Directions
Among the lines below, copy exactly those from the one with "O 0.834 1.822 15.288" through the one with "O 1.561 3.921 17.283", counting both ends.

[Saved entries]

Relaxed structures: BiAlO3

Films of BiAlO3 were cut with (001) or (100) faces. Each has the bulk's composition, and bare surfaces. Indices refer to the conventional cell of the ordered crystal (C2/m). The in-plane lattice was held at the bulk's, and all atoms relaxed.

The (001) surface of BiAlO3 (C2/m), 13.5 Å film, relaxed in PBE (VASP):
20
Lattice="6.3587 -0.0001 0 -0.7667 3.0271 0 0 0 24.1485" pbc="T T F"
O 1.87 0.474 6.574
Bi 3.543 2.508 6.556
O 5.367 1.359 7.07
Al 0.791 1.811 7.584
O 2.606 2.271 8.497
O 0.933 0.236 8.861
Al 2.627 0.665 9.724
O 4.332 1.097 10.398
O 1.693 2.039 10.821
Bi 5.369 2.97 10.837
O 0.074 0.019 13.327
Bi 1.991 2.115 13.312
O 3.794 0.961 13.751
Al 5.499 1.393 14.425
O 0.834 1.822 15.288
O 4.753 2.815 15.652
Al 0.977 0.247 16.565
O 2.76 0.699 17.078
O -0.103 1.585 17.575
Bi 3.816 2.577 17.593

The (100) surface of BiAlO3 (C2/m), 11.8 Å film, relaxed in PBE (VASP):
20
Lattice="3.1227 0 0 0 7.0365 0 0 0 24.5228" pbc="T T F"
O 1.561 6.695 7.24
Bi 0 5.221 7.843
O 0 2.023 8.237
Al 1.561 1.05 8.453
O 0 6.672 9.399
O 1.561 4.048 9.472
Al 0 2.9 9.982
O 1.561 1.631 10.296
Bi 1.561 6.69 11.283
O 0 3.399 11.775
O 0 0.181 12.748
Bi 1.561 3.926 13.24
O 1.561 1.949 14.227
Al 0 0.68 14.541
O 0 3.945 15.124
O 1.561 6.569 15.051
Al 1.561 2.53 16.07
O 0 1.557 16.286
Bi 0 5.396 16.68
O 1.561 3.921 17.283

--

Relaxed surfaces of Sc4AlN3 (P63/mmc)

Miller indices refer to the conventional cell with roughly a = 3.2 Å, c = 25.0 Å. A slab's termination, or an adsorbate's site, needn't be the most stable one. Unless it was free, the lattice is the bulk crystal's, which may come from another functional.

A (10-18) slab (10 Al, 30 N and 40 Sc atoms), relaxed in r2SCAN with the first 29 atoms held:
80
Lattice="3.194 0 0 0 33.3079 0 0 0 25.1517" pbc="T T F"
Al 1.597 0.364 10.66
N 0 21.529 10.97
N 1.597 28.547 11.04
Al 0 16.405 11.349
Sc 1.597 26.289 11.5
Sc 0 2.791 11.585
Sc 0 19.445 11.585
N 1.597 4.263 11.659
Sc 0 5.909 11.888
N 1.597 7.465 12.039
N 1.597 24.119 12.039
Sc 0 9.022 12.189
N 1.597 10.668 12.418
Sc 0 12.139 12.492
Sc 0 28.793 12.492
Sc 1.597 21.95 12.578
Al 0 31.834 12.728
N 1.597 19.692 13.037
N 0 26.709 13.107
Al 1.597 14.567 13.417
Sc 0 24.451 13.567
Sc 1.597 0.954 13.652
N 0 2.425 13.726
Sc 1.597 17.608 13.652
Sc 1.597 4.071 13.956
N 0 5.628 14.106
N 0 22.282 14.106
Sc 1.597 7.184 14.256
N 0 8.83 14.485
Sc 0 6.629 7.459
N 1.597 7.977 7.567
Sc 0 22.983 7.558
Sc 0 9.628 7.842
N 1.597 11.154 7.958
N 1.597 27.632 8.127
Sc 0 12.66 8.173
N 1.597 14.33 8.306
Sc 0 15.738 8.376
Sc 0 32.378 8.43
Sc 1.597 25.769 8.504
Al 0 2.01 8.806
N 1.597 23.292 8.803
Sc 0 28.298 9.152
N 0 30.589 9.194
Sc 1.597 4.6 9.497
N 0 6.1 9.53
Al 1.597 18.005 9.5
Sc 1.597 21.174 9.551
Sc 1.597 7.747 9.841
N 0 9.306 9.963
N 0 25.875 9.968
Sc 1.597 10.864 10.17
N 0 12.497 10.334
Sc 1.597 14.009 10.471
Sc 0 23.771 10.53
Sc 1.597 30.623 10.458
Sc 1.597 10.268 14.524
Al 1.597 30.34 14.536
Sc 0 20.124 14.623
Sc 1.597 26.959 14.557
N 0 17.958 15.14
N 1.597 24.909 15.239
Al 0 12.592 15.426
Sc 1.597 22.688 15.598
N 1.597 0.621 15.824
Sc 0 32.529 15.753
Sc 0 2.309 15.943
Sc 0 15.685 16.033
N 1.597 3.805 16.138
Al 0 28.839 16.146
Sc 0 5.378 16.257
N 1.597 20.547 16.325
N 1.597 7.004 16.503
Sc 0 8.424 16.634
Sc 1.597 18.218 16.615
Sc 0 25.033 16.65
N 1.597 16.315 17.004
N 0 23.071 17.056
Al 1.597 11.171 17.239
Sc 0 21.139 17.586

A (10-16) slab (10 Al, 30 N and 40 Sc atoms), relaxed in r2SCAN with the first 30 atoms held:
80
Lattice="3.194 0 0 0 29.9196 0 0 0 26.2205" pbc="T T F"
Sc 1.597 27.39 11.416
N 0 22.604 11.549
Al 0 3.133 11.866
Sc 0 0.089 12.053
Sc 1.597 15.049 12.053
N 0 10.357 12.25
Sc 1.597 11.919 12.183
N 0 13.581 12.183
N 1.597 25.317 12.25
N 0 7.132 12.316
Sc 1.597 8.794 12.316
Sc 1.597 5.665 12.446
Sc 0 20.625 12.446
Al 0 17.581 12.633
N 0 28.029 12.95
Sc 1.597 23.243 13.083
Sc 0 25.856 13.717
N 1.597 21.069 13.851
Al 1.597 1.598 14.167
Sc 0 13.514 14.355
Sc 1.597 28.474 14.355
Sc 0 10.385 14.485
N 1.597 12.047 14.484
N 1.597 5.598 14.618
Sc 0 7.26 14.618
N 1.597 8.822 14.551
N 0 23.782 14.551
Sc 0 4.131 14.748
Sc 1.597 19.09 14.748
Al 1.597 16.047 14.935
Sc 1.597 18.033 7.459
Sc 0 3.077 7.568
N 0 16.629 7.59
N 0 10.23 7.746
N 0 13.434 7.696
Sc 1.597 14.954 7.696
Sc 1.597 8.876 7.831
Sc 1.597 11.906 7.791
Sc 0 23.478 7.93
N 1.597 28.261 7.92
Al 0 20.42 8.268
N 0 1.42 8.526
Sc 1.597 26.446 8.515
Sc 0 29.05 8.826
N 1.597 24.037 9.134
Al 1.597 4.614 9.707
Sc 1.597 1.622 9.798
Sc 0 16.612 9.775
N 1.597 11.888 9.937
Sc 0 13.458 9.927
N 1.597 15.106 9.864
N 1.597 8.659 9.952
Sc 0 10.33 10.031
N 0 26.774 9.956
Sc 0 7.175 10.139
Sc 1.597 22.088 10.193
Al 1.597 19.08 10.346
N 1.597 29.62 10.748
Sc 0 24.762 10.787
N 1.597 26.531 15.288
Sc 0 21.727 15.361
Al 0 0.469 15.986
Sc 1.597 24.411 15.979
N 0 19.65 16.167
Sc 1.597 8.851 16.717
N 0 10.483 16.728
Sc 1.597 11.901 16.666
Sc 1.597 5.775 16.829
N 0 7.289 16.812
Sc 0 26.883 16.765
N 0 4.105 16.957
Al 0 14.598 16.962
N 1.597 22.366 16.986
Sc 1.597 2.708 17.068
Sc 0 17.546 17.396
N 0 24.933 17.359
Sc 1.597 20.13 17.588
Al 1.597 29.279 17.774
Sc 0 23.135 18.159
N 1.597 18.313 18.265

Written answer
O 0.834 1.822 15.288
O 4.753 2.815 15.652
Al 0.977 0.247 16.565
O 2.76 0.699 17.078
O -0.103 1.585 17.575
Bi 3.816 2.577 17.593

The (100) surface of BiAlO3 (C2/m), 11.8 Å film, relaxed in PBE (VASP):
20
Lattice="3.1227 0 0 0 7.0365 0 0 0 24.5228" pbc="T T F"
O 1.561 6.695 7.24
Bi 0 5.221 7.843
O 0 2.023 8.237
Al 1.561 1.05 8.453
O 0 6.672 9.399
O 1.561 4.048 9.472
Al 0 2.9 9.982
O 1.561 1.631 10.296
Bi 1.561 6.69 11.283
O 0 3.399 11.775
O 0 0.181 12.748
Bi 1.561 3.926 13.24
O 1.561 1.949 14.227
Al 0 0.68 14.541
O 0 3.945 15.124
O 1.561 6.569 15.051
Al 1.561 2.53 16.07
O 0 1.557 16.286
Bi 0 5.396 16.68
O 1.561 3.921 17.283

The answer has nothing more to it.